Along the way they had set fire to tires and brush and were starting to block the roadway with rocks of all sizes (this is a technique we saw elsewhere in the country too – a crude, but effective way of stopping traffic).

It was eerie to catch sight of random figures in the bus headlights furtively running about. It reminded me of Halloween night a bit.

Suddenly there was a loud BANG on one of the windows of the bus. And then another. And another. And another. We were being pelted with rocks. The striking men were upset that the buses were trying to leave and they were going to let us know about it.

The guide yelled at us all to get down, for fear of a window being shattered, so we all hunched down and wondered what was going to happen next.

I was terrified and started to shake uncontrollably.

andes_thumb-6355228 You see, I had been reading a novel called Death In The Andes that takes place during Peru’s Shining Path Rebellion, a time of great turmoil, political upheaval, and violence.

In one part of the story a French couple are on a bus traversing the Andes when it is pulled over by Shining Path members. The end for them is neither kind, nor swift, as they are killed by their captors. It is actually a great novel and, being based on true events, gave me a lot of insight into modern Peruvian culture…I recommend it.

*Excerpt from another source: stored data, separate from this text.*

Q: What does r2SCAN+U give for SrCrF4 (I4/mcm)?
A: The ρ_calc is 4.07 g cm⁻³ and the ΔE vs. competing phases is -6 meV per atom.
Measurements on SrCrF4 (I-4c2) find a density of 4.11 g/cm³ (direct density measurement).

Task: estimate the r2SCAN result for Ce4 Pd3 Sb8 (114) (No. 115).
Answer: surface energy 0.8 J/m^2

Q: What does a calculation of effective masses (r2SCAN on HSE06's structure, without spin-orbit coupling) give for Nd2 S5 Si1 (No. 14)?
A: The energy separation between the CBM and the opposite-spin conduction band edge is 0.00 eV, the vertical energy gap from the conduction band edge to the next band up is 0.06 eV, the minimum VB1–VB2 splitting over states near the VBM is 0.00 eV, the minimum eigenvalue of the hole effective-mass tensor is 1.00 m_e, the highest hole effective mass in any crystal direction is 4.72 m_e and the splitting between the spin-up and spin-down valence band maxima is 0.00 eV.

Task: estimate the r2SCAN result for Cu1 Rh2 Ti1 (100) (No. 123).
Answer: surface energy 2.3 J/m^2

Task: estimate the r2SCAN result for Ge2 O7 Sc2 (111) (No. 227) (remark: may be polar).
Answer: surface energy 1.9 J/m^2

Q: What does LDA give for C1 N3 Y8 (No. 166) (compare: mixture)?
A: The LDA equilibrium volume is 20.15 Å³ per atom, the E_f (LDA) is -1.091 eV per atom and the largest magnetic moment on any atom from DFT-LDA is 0.00 μ_B.

Task: estimate the a hybrid's calculation of manganese's light (HSE06 ΔSCF on r2SCAN+U's structure, scaled to measurement) result for Ca1 O1 S1 Zn1 (No. 186).
Answer: Mn²⁺ emission energy 1.962 eV

Q: What does HSE06 give for Ag2 Hg1 S1 Sn1 Te3 (No. 8)?
A: The computed min. direct gap is 0.57 eV and the computed E_gap with SO coupling is 0.41 eV.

First-principles data

cubic Hf4BN3 (space group Pm-3m, No. 221) by TPSS => density of states within about 0.4 eV of the Fermi level 0.273 states/eV per atom
tetragonal Ba2Mg4Sn3Sb (space group P-4m2, No. 115) by HSE06 (remark: doubtful) => density of states within about 0.4 eV of the Fermi level 0.194 states/eV per atom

This is what was going through my head as the rocks continued to pelt the outside of the bus. I had visions of the bus stopping, strange men boarding and marching us all outside to some unknown fate.

I’m serious. This is what I was thinking.

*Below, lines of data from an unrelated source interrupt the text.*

{"formula": "ZrWB4", "sg": "P-6m2", "case": "on the lattice of NbWB4", "xc": "SCAN", "density of states within about 0.4 eV of the Fermi level [states/eV per atom]": 0.169}
{"formula": "MoO3", "case": "sheet, +0.5% biaxial strain in its plane", "xc": "DFT-PBEsol", "ionization energy [eV]": 8.52}
{"formula": "TlO4Cl", "sg": "F-43m", "case": "+2.25% biaxial strain in the (110) plane", "measured": "unstrained TlO4Cl (F-43m): volume 18.36 Å³/atom (diffraction)", "xc": "DFT-PBE", "volume [Å³ per atom]": 20.1}
{"formula": "CuAl3", "sg": "C2/m", "case": "+1.2% uniaxial strain along [100]", "xc": "EAM (force field)", "volume [Å³ per atom]": 14.1}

Simulation summary

| crystal | space group | case | functional | result |
|---|---|---|---|---|
| InTi4N2S | P-6m2, hexagonal | indium-site cadmium, site fraction 1/4 | r²SCAN | cell parameter a 3.128 Å; c lattice constant 12.50 Å; average distance from the dopant site to its 12 nearest neighbors 3.064 Å; atomic volume change ΔΩ/Ω0 -0.107 % |
| RuSr4O6 | R-3c, rhombohedral | - | optB88-vdW | density of states N(E) averaged over approximately EF ± 0.4 eV 0.318 states/eV per atom; electron spin polarization in an energy window around EF -84.85 %; largest on-site spin moment 1.292 μ_B |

DFT results

formula & symmetry & theory & shear modulus of elasticity [GPa] & elastic modulus (E) [GPa] & negative ratio of transverse to axial strain & ρ [g/cm3] & bulk modulus of elasticity [GPa] & AU \\
\hline
PdSi3P2 & P1 & r²SCAN & 77.4 & 190 & 0.23 & 4.07 & 116 & 0.89 \\
Ag6GaSb & P4/mmm & r²SCAN & 23.0 & 63.8 & 0.38 & 9.59 & 92.3 & 0.37 \\
TiV2O7 & Pa-3 & r²SCAN & 38.6 & 97.4 & 0.26 & 2.77 & 67.8 & 0.24 \\
tetragonal MgWRh2 & P4/mmm, #123 & r²SCAN & 101 & 255 & 0.26 & 11.7 & 177 & 0.58 \\
ZrPdAu4 & C2/m & r²SCAN & 45.0 & 124 & 0.37 & 15.6 & 164 & 0.97 \\
tetragonal MgTa2Ir3 & P4/mmm, #123 & r²SCAN & 92.0 & 240 & 0.31 & 17 & 205 & 0.28 \\
tetragonal PdPt9Zn2 & P4/mmm, #123 & r²SCAN & 74.6 & 203 & 0.36 & 18.5 & 241 & 0.49 \\
Sn3IrS8 & C2/m & r²SCAN+rVV10 & 27.8 & 70.2 & 0.26 & 5.29 & 37.9 & 3.9 \\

Simulation summary

## amorphous SiOCN with 11% H (modelled as Si40O40N18C10H14), reaction Si-O + HF → Si-F + H-O of one molecule with one Si-O bond, at one 1.63 Å bond picked for a low transition state, with the attacked Si bonded to 4 O, and the leaving O to 2 Si at an angle of 144° to the bond
transition-state theory on r2SCAN+rVV10 results
remark: not checked against measurements; the glass is a bond-switching model; no tunnelling or back reaction
log₁₀ A (pre-exponential factor A in s⁻¹, with zero-point correction, 900 °C): 12.0

## free-standing HfO2 slab (parent phase: monoclinic P21/c, orientation: (011), cation layers: 8), 3 NH3 adsorbed on each surface per 37 Å² cell
r2SCAN on r2SCAN+rVV10 geometries results
remark: not checked against measurements; sensitive to the arrangement of H
absolute electrostatic potential energy difference between the vacuum regions on either side of the slab: 0.11 eV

I, of course, didn’t think about the 15 porters and 2 guides sitting in the back of the bus who would have defended us and I didn’t think about the possibility of the bus not stopping.

Which is exactly what happened. That bus convoy was not stopping for anything, no matter what got in the way, and we just kept right on going at top speed until we were past the danger.

But, for a few brief minutes (that seemed like forever), I was sure that just three weeks into our trip that it was all going to be over.